While i agree with Johnny Wu that dropping the table and recreating it is much more efficient, there may be cases such as when many GSI's or Tirgger events are associated with a table and you dont want to have to re-associate those. The script below should work to recursively scan the table and use the batch function to delete all items in the table. For massively large tables though, this may not work as it requires all items in the table to be loaded into your computer

import boto3
dynamo = boto3.resource('dynamodb')

def truncateTable(tableName):
    table = dynamo.Table(tableName)
    
    #get the table keys
    tableKeyNames = [key.get("AttributeName") for key in table.key_schema]
    
    """
    NOTE: there are reserved attributes for key names, please see https://docs.aws.amazon.com/amazondynamodb/latest/developerguide/ReservedWords.html
    if a hash or range key is in the reserved word list, you will need to use the ExpressionAttributeNames parameter
    described at https://boto3.amazonaws.com/v1/documentation/api/latest/reference/services/dynamodb.html#DynamoDB.Table.scan
    """

    #Only retrieve the keys for each item in the table (minimize data transfer)
    ProjectionExpression = ", ".join(tableKeyNames)
    
    response = table.scan(ProjectionExpression=ProjectionExpression)
    data = response.get('Items')
    
    while 'LastEvaluatedKey' in response:
        response = table.scan(
            ProjectionExpression=ProjectionExpression, 
            ExclusiveStartKey=response['LastEvaluatedKey'])
        data.extend(response['Items'])

    with table.batch_writer() as batch:
        for each in data:
            batch.delete_item(
                Key={key: each[key] for key in tableKeyNames}
            )
            
truncateTable("YOUR_TABLE_NAME")
9
votes

As Johnny Wu mentioned, deleting a table and re-creating it is more efficient than deleting individual items. You should make sure your code doesn't try to create a new table before it is completely deleted.

def deleteTable(table_name):
    print('deleting table')
    return client.delete_table(TableName=table_name)
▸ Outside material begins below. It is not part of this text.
missed our marks. Whether the dopants with which one lab found a high remanent polarisation (Y, La, Sr, Ba, Nd, Sm and Er) favour polar over monoclinic HfO2, at 6.25%, more than those with a low one (Al, Ga, In, Mg, Co and Ni): 42 of 42 pairs go the right way. This met our marks. The order within either group wasn't tested. Which way HfO2's phases move with more Y, Sr, Ba, Mg or Ce, against experiment: 5 of 6 go the right way. This met our marks. The wrong one is Mg's."], "members": [{"member": "n = 0 (Hf16Zr16O64)", "r²SCAN+rVV10": -31.1, "r²SCAN": -46.6, "PBEsol": -46.8, "LDA": -34.3, "HSE06": -52.9}, {"member": "n = 2 (Hf15Zr15Ge2O64)", "r²SCAN+rVV10": -33.1, "r²SCAN": -44.6, "PBEsol": -48.8, "LDA": -39.6, "HSE06": -55.0}], "agreement": {"margin": 2.0, "all methods": {"on_each_member's_sign": {"agree": 2, "disagree": 0}, "on_each_pair's_order": {"agree": 0, "disagree": 0, "too_close_to_tell": 1}}, "r²SCAN against r²SCAN+rVV10": {"on_each_member's_sign": {"agree": 2, "disagree": 0}, "on_each_pair's_order": {"agree": 0, "disagree": 0, "too_close_to_tell": 1}, "mean_difference": -13.5, "mean_absolute_difference_as_percent_of_the_mean_size": 42.1, "mean_absolute_difference_in_changes_between_members_as_percent_of_their_mean_size": null}, "PBEsol against r²SCAN+rVV10": {"on_each_member's_sign": {"agree": 2, "disagree": 0}, "on_each_pair's_order": {"agree": 0, "disagree": 0, "too_close_to_tell": 1}, "mean_difference": -15.7, "mean_absolute_difference_as_percent_of_the_mean_size": 48.9, "mean_absolute_difference_in_changes_between_members_as_percent_of_their_mean_size": null}, "LDA against r²SCAN+rVV10": {"on_each_member's_sign": {"agree": 2, "disagree": 0}, "on_each_pair's_order": {"agree": 0, "disagree": 0, "too_close_to_tell": 1}, "mean_difference": -4.85, "mean_absolute_difference_as_percent_of_the_mean_size": 15.1, "mean_absolute_difference_in_changes_between_members_as_percent_of_their_mean_size": null}, "HSE06 against r²SCAN+rVV10": {"on_each_member's_sign": {"agree": 2, "disagree": 0}, "on_each_pair's_order": {"agree": 0, "disagree": 0, "too_close_to_tell": 1}, "mean_difference": -21.8, "mean_absolute_difference_as_percent_of_the_mean_size": 68.1, "mean_absolute_difference_in_changes_between_members_as_percent_of_their_mean_size": null}}}, {"quantity": "the tetragonal (P4₂/nmc) phase's energy over that of the polar phase in the film's named orientation, in meV per formula unit", "methods_and_checks": ["DFT, from structures that the learned potential PET-MAD proposed. Each semilocal functional has its own relaxations, and any other method is a single point on those of r²SCAN+rVV10. A film is a bulk cell, strained from its own composition's stress-free polar phase. This phase takes its lowest orientation on that plane, while the polar one that it's set against isn't turned. The nearest checks against measurements follow, for r²SCAN+rVV10. The tetragonal phase's energy over the monoclinic's at 0 K, against the heats of that change in hot HfO2 and ZrO2: 28% too high on 2 values (mark 30%); the change is 98% off. This missed our marks. Whether the dopants with which one lab found a high remanent polarisation (Y, La, Sr, Ba, Nd, Sm and Er) favour polar over monoclinic HfO2, at 6.25%, more than those with a low one (Al, Ga, In, Mg, Co and Ni): 42 of 42 pairs go the right way. This met our marks. The order within either group wasn't tested. Which way HfO2's phases move with more Y, Sr, Ba, Mg or Ce, against experiment: 5 of 6 go the right way. This met our marks. The wrong one is Mg's."], "members": [{"member": "n = 0 (Hf16Zr16O64)", "r²SCAN+rVV10": 46.1, "r²SCAN": 49.9, "PBEsol": 42.4, "LDA": 29.5, "HSE06": 43.1}, {"member": "n = 2 (Hf15Zr15Ge2O64)", "r²SCAN+rVV10": 1.4, "r²SCAN": 6.1, "PBEsol": 1.9, "LDA": -13.1, "HSE06": -1.8}], "agreement": {"margin": 2.0, "all methods": {"on_each_member's_sign": {"agree": 1, "disagree": 1}, "on_each_pair's_order": {"agree": 1, "disagree": 0}}, "r²SCAN against r²SCAN+rVV10": {"on_each_member's_sign": {"agree": 1, "disagree": 0, "too_close_to_tell": 1}, "on_each_pair's_order": {"agree": 1, "disagree": 0}, "mean_difference": 4.25, "mean_absolute_difference_as_percent_of_the_mean_size": 17.9, "mean_absolute_difference_in_changes_between_members_as_percent_of_their_mean_size": 2.0}, "PBEsol against r²SCAN+rVV10": {"on_each_member's_sign": {"agree": 1, "disagree": 0, "too_close_to_tell": 1}, "on_each_pair's_order": {"agree": 1, "disagree": 0}, "mean_difference": -1.6, "mean_absolute_difference_as_percent_of_the_mean_size": 8.8, "mean_absolute_difference_in_changes_between_members_as_percent_of_their_mean_size": 9.4}, "LDA against r²SCAN+rVV10": {"on_each_member's_sign": {"agree": 1, "disagree": 0, "too_close_to_tell": 1}, "on_each_pair's_order": {"agree": 1, "disagree": 0}, "mean_difference": -15.6, "mean_absolute_difference_as_percent_of_the_mean_size": 65.5, 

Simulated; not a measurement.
{"formula": "K3Cu3As2", "space_group": "R-3m", "property": "phonon spectrum", "method": {"name": "harmonic phonons by finite displacements in r²SCAN", "program": "The DFT code for the forces and phonopy 4.13 for the interpolation, with our own scripts for the force constants and sums", "known_error": "In our tests of r²SCAN on insulators without moments, the highest optical frequency at Γ, without any longitudinal shift, was typically 1.3% from the measured one (91 crystals) and the entropy at 298 K 1.2% (62), with nine in ten within about 6 and 4%, but one soft polar mode was 30% too low."}, "notes": ["The force constants are from frozen waves at 4 distinct wavevectors, on a superlattice that is at least 11 Å across.", "The LO–TO splitting is from Born charges and ε∞ found by perturbation theory with r²SCAN.", "The optical frequencies at Γ are without the shift of the longitudinal modes.", "The sums over the modes are given whether or not the crystal survives to each temperature, and leave out anharmonicity and thermal expansion.", "An instability between the calculated wavevectors could be missed, as could a weak one to a uniform strain.", "The Debye temperature is that of a Debye spectrum with the same mean frequency, and can lie far from the usual one, which rests on the sound waves.", "The dispersion's lines are in the reciprocal axes of the conventional cell, and run from Γ up to the wave that doubles the primitive cell. A point with * is interpolated, which is least sure for the lowest branches, and can make a real mode imaginary. At ζ = 0 the longitudinal modes have their shift for that direction.", "Wavevectors q are in the reciprocal axes of the conventional cell.", "The remaining notes are on the crystal's structure and ground state.", "The gap in r²SCAN is typically 20 to 30% too narrow, by our tests."], "values": {"has_imaginary_modes": false, "highest_frequency_cm-1": 298, "optical_frequencies_at_gamma_cm-1": [59, 74, 74, 78, 85, 85, 105, 105, 108, 112, 115, 115, 132, 144, 144, 169, 169, 207, 249, 249, 292], "highest_longitudinal_frequency_at_gamma_cm-1": 298, "frequencies_at_zone_boundary_cm-1": {"q = (0, 1/2, 1)": [36, 47, 47, 63, 64, 65, 74, 80, 86, 88, 92, 107, 115, 128, 133, 134, 136, 151, 173, 180, 187, 248, 267, 281], "q = (0, 0, 3/2)": [36, 36, 57, 67, 73, 73, 74, 74, 90, 106, 106, 112, 113, 120, 120, 128, 143, 143, 168, 168, 211, 249, 249, 298], "q = (1/2, 0, 1/2)": [39, 59, 60, 62, 66, 75, 75, 75, 81, 89, 91, 103, 108, 127, 129, 142, 142, 143, 171, 178, 187, 249, 268, 284]}, "dispersion_cm-1": {"(ζ, 0, 0)": {"ζ = 0": [0, 0, 0, 59, 74, 74, 78, 85, 95, 105, 105, 108, 112, 115, 115, 132, 144, 148, 169, 169, 207, 249, 258, 292], "ζ = 3/8*": [38, 45, 56, 60, 66, 68, 74, 81, 83, 91, 96, 105, 108, 131, 131, 138, 139, 143, 172, 173, 194, 249, 267, 285], "ζ = 3/4*": [37, 39, 53, 59, 71, 73, 75, 76, 81, 98, 100, 109, 111, 124, 128, 137, 142, 144, 169, 170, 202, 249, 258, 291], "ζ = 9/8*": [24, 37, 53, 60, 74, 74, 74, 81, 85, 103, 103, 111, 112, 118, 125, 133, 143, 144, 169, 170, 208, 249, 252, 295], "ζ = 3/2": [36, 47, 47, 63, 64, 65, 74, 80, 86, 88, 92, 107, 115, 128, 133, 134, 136, 151, 173, 180, 187, 248, 267, 281]}, "(ζ, ζ, 0)": {"ζ = 0": [0, 0, 0, 59, 74, 74, 78, 85, 95, 105, 105, 108, 112, 115, 115, 132, 144, 148, 169, 169, 207, 249, 258, 292], "ζ = 1/6*": [22, 43, 52, 56, 71, 72, 75, 81, 81, 92, 101, 106, 107, 130, 132, 137, 140, 141, 170, 170, 199, 249, 264, 287], "ζ = 1/4*": [31, 54, 55, 59, 67, 73, 78, 80, 83, 85, 98, 103, 107, 130, 132, 134, 143, 145, 168, 177, 191, 248, 270, 282], "ζ = 1/3*": [38, 50, 54, 63, 67, 68, 78, 78, 82, 92, 97, 99, 110, 130, 130, 133, 147, 148, 165, 184, 185, 247, 276, 276], "ζ = 1/2": [36, 47, 47, 63, 64, 65, 74, 80, 86, 88, 92, 107, 115, 128, 133, 134, 136, 151, 173, 180, 187, 248, 267, 281]}, "(0, 0, ζ)": {"ζ = 0": [0, 0, 0, 62, 74, 74, 85, 85, 87, 105, 105, 112, 115, 115, 132, 132, 144, 144, 169, 169, 207, 249, 249, 298], "ζ = 3/8*": [13, 13, 23, 62, 74, 74, 83, 83, 88, 105, 105, 112, 117, 117, 125, 137, 144, 144, 169, 169, 208, 249, 249, 298], "ζ = 3/4*": [25, 25, 43, 62, 74, 74, 79, 79, 89, 105, 105, 112, 117, 119, 119, 136, 143, 143, 168, 168, 209, 249, 249, 298], "ζ = 9/8*": [33, 33, 55, 63, 74, 74, 75, 75, 90, 106, 106, 112, 113, 120, 120, 132, 143, 143, 168, 168, 211, 249, 249, 298], "ζ = 3/2": [36, 36, 57, 67, 73, 73, 74, 74, 90, 106, 106, 112, 113, 120, 120, 128, 143, 143, 168, 168, 211, 249, 249, 298]}}, "density_of_states": {"bin_width_cm-1": 20, "percent_of_modes": [0, 5, 9, 18, 11, 10, 13, 8, 8, 4, 1, 0, 5, 4, 4]}, "mean_frequency_cm-1": 125, "mean_frequency_by_element_cm-1": {"K": 110, "Cu": 120, "As": 153}, "debye_temperature_of_the_mean_frequency_K": 239, "widest_gap_cm-1": 36, "branch_groups": [{"branches": 18, "range_cm-1": [0, 151], "kinetic_energy_percent": {"K": 48, "Cu": 39, "As": 13}}, {"branches": 3, "range_cm-1": [165, 211], "kinetic_energy_percent": {"As": 84, "K": 14}}, {"branches": 3, "range_cm-1": [247, 298], "kinetic_energy_percent": {"Cu": 64, "As": 35}}], "zero_point_energy_meV_per_atom": 23.2, "vibrational_free_energy_meV_per_atom": {"50 K": 22, "100 K": 15, "200 K": -11, "298 K": -49, "600 K": -210, "1000 K": -483}, "vibrational_entropy_J_per_K_mol_atoms": {"50 K": 7.1, "100 K": 17.7, "200 K": 32.5, "298 K": 41.9, "600 K": 59.0, "1000 K": 71.6}, "isochoric_heat_capacity_J_per_K_mol_atoms": {"50 K": 11.5, "100 K": 18.9, "200 K": 23.0, "298 K": 24.0, "600 K": 24.7, "1000 K": 24.9}, "isochoric_specific_heat_at_298_K_J_per_g_K": 0.42, "mean_on_site_force_constant_N_per_m": {"K": 31, "Cu": 78, "As": 129}, "rms_displacement_along_one_axis_at_298_K_Å": {"K": 0.164, "Cu": 0.153, "As": 0.133}, "rms_displacement_along_one_axis_at_0_K_Å": {"K": 0.068, "Cu": 0.057, "As": 0.048}, "rms_displacement_by_axis_at_298_K_Å": {"K": {"c": 0.17, "perpendicular to c": 0.161}, "Cu": {"c": 0.136, "perpendicular to c": 0.16}, "As": {"c": 0.121, "perpendicular to c": 0.138}}}, "structure": {"cell": {"a": 5.749, "c": 20.505}, "sites": [["K", "3a", 0, 0, 0], ["K", "6c", 0, 0, 0.4105], ["Cu", "9d", 0.5, 0, 0.5], ["As", "6c", 0, 0, 0.2469]], "relaxed_in": "r²SCAN", "starting_structure": "a calculated one from the Materials Project"}, "ground_state": {"method": "r²SCAN", "program": "dft", "energy_above_hull_meV_per_atom": 0, "magnetic_order": "none"}, "notes_on_the_results": {"notes": ["The zone's boundary is listed only where a wave doubles the cell. The softest mode there has 47% of its kinetic energy on Cu, 42% on As and 11% on K, and moves the atoms mostly perpendicular to c. Cu moves furthest."]}, "run_times": {"this_property": ["r²SCAN single point, 11 runs (8 atoms, 200 k-points): 13 to 45 s each on 4 vCPUs (AMD EPYC), summing to 6.8 min.", "r²SCAN single point, 21 runs (16 atoms, 100 k-points): 22 to 34 s each on 16 vCPUs (AMD EPYC), summing to 8.9 min.", "r²SCAN DFPT permittivity and Born charges with their ground state (8 atoms, 196 k-points, further k-points of its own for the field's response): 23 s on 16 vCPUs (AMD EPYC).", "phonopy, phonon spectrum and thermal properties from given force constants (8 atoms): 2 s on 4 vCPUs (Intel Xeon).", "phonopy, phonon density of states from given force constants (8 atoms): 2 s on 4 vCPUs (Intel Xeon).", "phonopy, phonon dispersion from given force constants (8 atoms): 2 s on 4 vCPUs (Intel Xeon).", "Together these used 2.9 vCPU-hours."]}}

def createTable(table_name):
    waiter = client.get_waiter('table_not_exists')
    waiter.wait(TableName=table_name)
    print('creating table')
    table = dynamodb.create_table(
        TableName=table_name,
        KeySchema=[
            {
                'AttributeName': 'YOURATTRIBUTENAME',
                'KeyType': 'HASH'
            }
        ],
        AttributeDefinitions= [
            {
                'AttributeName': 'YOURATTRIBUTENAME',
                'AttributeType': 'S'
            }
        ],
        ProvisionedThroughput={
            'ReadCapacityUnits': 1,
            'WriteCapacityUnits': 1
        },
        StreamSpecification={
            'StreamEnabled': False
        }
    )


def emptyTable(table_name):
    deleteTable(table_name)
    createTable(table_name)
3
votes

Deleting a table is much more efficient than deleting items one-by-one. If you are able to control your truncation points, then you can do something similar to rotating tables as suggested in the docs for time series data.